Arrow also confirmed that it has entered into a Scheme Implementation Agreement (“SIA”) with coal bed methane company Bow Energy Ltd (“Bow”) under which Arrow has agreed to acquire all of the shares in Bow. The offer values Bow at some $0.5 billion. The acquisition of Bow contributes to Arrow’s opportunity to expand each of the two trains of its proposed LNG project on Curtis Island from 4.0 million tonnes per annum (mtpa) currently planned. The transaction is expected to be implemented in January 2012, subject to Bow shareholder approvals.

Also in Australia, final investment decision was taken on the Wheatstone LNG foundation project (Shell share 6.4%). The foundation project includes two LNG trains with a combined capacity of 8.9 mtpa.

In Canada, Shell announced investment in a LNG-for-transport project Green Corridor (Shell share 100%). The Green Corridor project includes a 0.3 mtpa capacity LNG production facility and downstream infrastructure.

In Mexico, Shell completed the sale of the LNG import and regasification terminal in Altamira for a total consideration of $0.2 billion.

In Norway, Shell agreed to sell its interests in the natural gas transport infrastructure joint venture Gassled for some $0.7 billion. The transaction is subject to regulatory approval and to consent of joint venture partners.

During the third quarter of 2011, Shell participated in two exploration discoveries including the frontier deepwater oil discovery Zaedyus (Shell share 45%) offshore French Guiana, which has the potential to open up an entirely new oil play for the industry, and a gas discovery at Acme West (Shell share 33%) offshore Australia. Also during the quarter, as part of our global exploration programme, Shell built new acreage positions onshore in the Americas and the Ukraine as well as offshore New Zealand and Tanzania.

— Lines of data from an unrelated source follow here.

{"formula": "AgCs3Ge4", "sg": "Pmmn", "xc": "ML-DFT (r2SCAN)", "estimated volumetric deformation potential of the energy gap [eV]": 0.58}
{"formula": "tetragonal SnO(001)/SiO2(001) [I-42d] interface", "xc": "ML-r2SCAN+rVV10 with HSE06 band edges", "conduction-band offset (SnO minus SiO2) [eV]": -2.91}
{"formula": "Ba7MnGa6O18", "sg": "R-3", "xc": "ML-r2SCAN+U shifted to the HSE06 gap", "birefringence (λ = 589 nm)": 0.0222}
{"formula": "GaZnPS", "sg": "R3m", "case": "Na(Zn)", "xc": "ML-r2SCAN, against HSE06's band edges", "ionisation energy of the defect's deepest level with respect to the closer band edge [eV]": 0.394}
{"formula": "Ni6FeZr3SbO16", "sg": "I-4m2", "xc": "ML-r2SCAN+U", "estimated volumetric deformation potential of the energy gap [eV]": 0.55}
{"formula": "BaAgCoF6", "sg": "P4/m", "xc": "ML-DFT (r2SCAN)", "B/G ratio": 3.10}
{"formula": "Ir32Co7In4Al21", "sg": "P-4m2", "xc": "ML-DFT (r2SCAN)", "E-modulus [GPa]": 297}
{"formula": "CoB2", "sg": "P6/mmm", "xc": "ML-r2SCAN+rVV10", "net magnetization [Bohr magnetons per atom]": 0.000}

Estimates, from a fitted model

# ML-estimated band gap energy [eV]
ZrEr2O5 is 5.02
InCuSe1.1S0.9 is 1.18
MnCaK3N3 is 0.98
Br0.92Cl0.08 is 2.07
Sc0.97Sm0.03CuCa0.01O2 is 3.92
Ge0.3Si0.7O2 is 7.32
MoCo4FeO8 is 1.50
Ce2CaTe4 is 1.38
In2K3P3S12 is 2.63
RbSbS2O7 is 4.62
Mg2BaN2 is 2.32
CsTaS3 is 1.15
Mo0.85Ru0.15ZrO4 is 1.70
Ba2SbAsSe4.85S0.15 is 1.40
InSb0.3P0.7 is 0.82
FeSiNbO6 is 2.45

ML-DFT-r2SCAN gives a (20-1)-oriented surface of Nb7 P4 (space group C2/m, no. 12) a work function of 3.92 eV.
ML-DFT-r2SCAN predicts that a (010)-oriented surface of Co3 Dy2 Ge5 (space group C2/c, no. 15) has a work function of 4.01 eV.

On October 13, in the United Kingdom, Shell announced the final investment decision for the offshore project Claire Phase 2 (Shell share 28%), with an expected peak production of 120 thousand barrels of oil equivalent per day (boe/d).

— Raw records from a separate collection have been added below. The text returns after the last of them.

A fitted model's guesses:

[ML-r2SCAN with HSE06's shift] glassy SiLaAlOx (Si:La:Al = 77:16:7) (remark: a learned potential made the glass; this method failed a lab check): predicted Tauc optical gap = 6.62 eV
[ML-r2SCAN with HSE06's shift] amorphous Hf0.68Si0.32OxNy (N/(N+O) = 0.1) (remark: a learned potential made the glass; this method failed a lab check): predicted Tauc optical gap = 4.77 eV
[ML-r2SCAN with HSE06's shift] amorphous SrO-Sc2O3-TiO2 (26.6 mol% Sc2O3 and 6.3 mol% TiO2, balance SrO) (remark: a learned potential made the glass; this method failed a lab check): predicted Tauc optical gap = 4.76 eV
[ML-r2SCAN with HSE06's shift] amorphous SiO2-Ta2O5-HfO2 (17.1 mol% HfO2 and 14.3 mol% Ta2O5, balance SiO2) (remark: a learned potential made the glass; this method failed a lab check): predicted Tauc optical gap = 5.29 eV
[ML-r2SCAN with HSE06's shift] amorphous Ge19S34Se47 (remark: a learned potential made the glass; this method failed a lab check): predicted Tauc optical gap = 1.97 eV
[ML-r2SCAN with HSE06's shift] amorphous Ga18Sb4Te78 (remark: a learned potential made the glass; this method failed a lab check): predicted Tauc optical gap = 0.64 eV
[ML-r2SCAN with HSE06's shift] amorphous Y2O3-TiO2-SiO2 (35.7 mol% TiO2 and 9.3 mol% SiO2, balance Y2O3) (remark: a learned potential made the glass; this method failed a lab check): predicted Tauc optical gap = 4.59 eV
[ML-r2SCAN with HSE06's shift] amorphous Si93Mo7 oxynitride with 34% N (remark: a learned potential made the glass; this method failed a lab check): predicted Tauc optical gap = 3.97 eV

Royal Dutch Shell Chief Executive Officer Peter Voser commented:

We continue to make good progress with our strategy; improving our competitive performance, delivering a new wave of production growth, and maturing the next generation of growth options for shareholders.

Our profits pay for Shell’s substantial investments in new energy projects, to ensure low-cost, reliable energy supplies for our customers and to create value for our shareholders. Our third quarter results were higher than year-ago levels, driven by higher oil prices and Shell’s performance.

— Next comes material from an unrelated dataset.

Q: What does ML-r2SCAN+rVV10 give for LaSc2As3Se9 (R3m)?
A: The elastic stiffness C33 is 56 GPa.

 In Upstream, our oil and gas production excluding divestments grew by 2% from year-ago levels, driven by the continued ramp-up of our growth projects, mainly in Qatar and Canada.

Disposal of non-core assets is an important part of our drive to improve Shell’s competitive position and capital efficiency. We completed $6.2 billion of asset sales this year, with $1.8 billion in the third quarter 2011, including a refinery in the United Kingdom and non-core upstream assets in the Americas. We have delivered on our target for $5 billion of disposals this year, ahead of schedule. Asset sales from non-core positions will continue.

We are delivering on our growth strategy, with the build-up of production from new projects. The Athabasca Oil Sands Project Expansion 1 in Canada and the Pearl Gas-to-Liquids (GTL) Train 1 in Qatar have ramped up and production should stabilise at plateau rates shortly. We expect to start up Train 2 of Pearl GTL before the end of 2011, as planned. These projects in Qatar and Canada are part of a series of over 20 new upstream start-ups planned for 2011-14, as we deliver on our plans for sustainable growth, driving Shell’s financial and operating targets for 2012.

We continue to mature new investment options for medium-term growth, taking final investment decision on the Clair Phase 2 development in the United Kingdom, and the Wheatstone LNG project in Australia, confirming a new oil discovery in French Guiana, and also building new acreage positions for exploration drilling in the future.

Voser concluded: “We are making good progress against our targets, to deliver a more competitive performance.”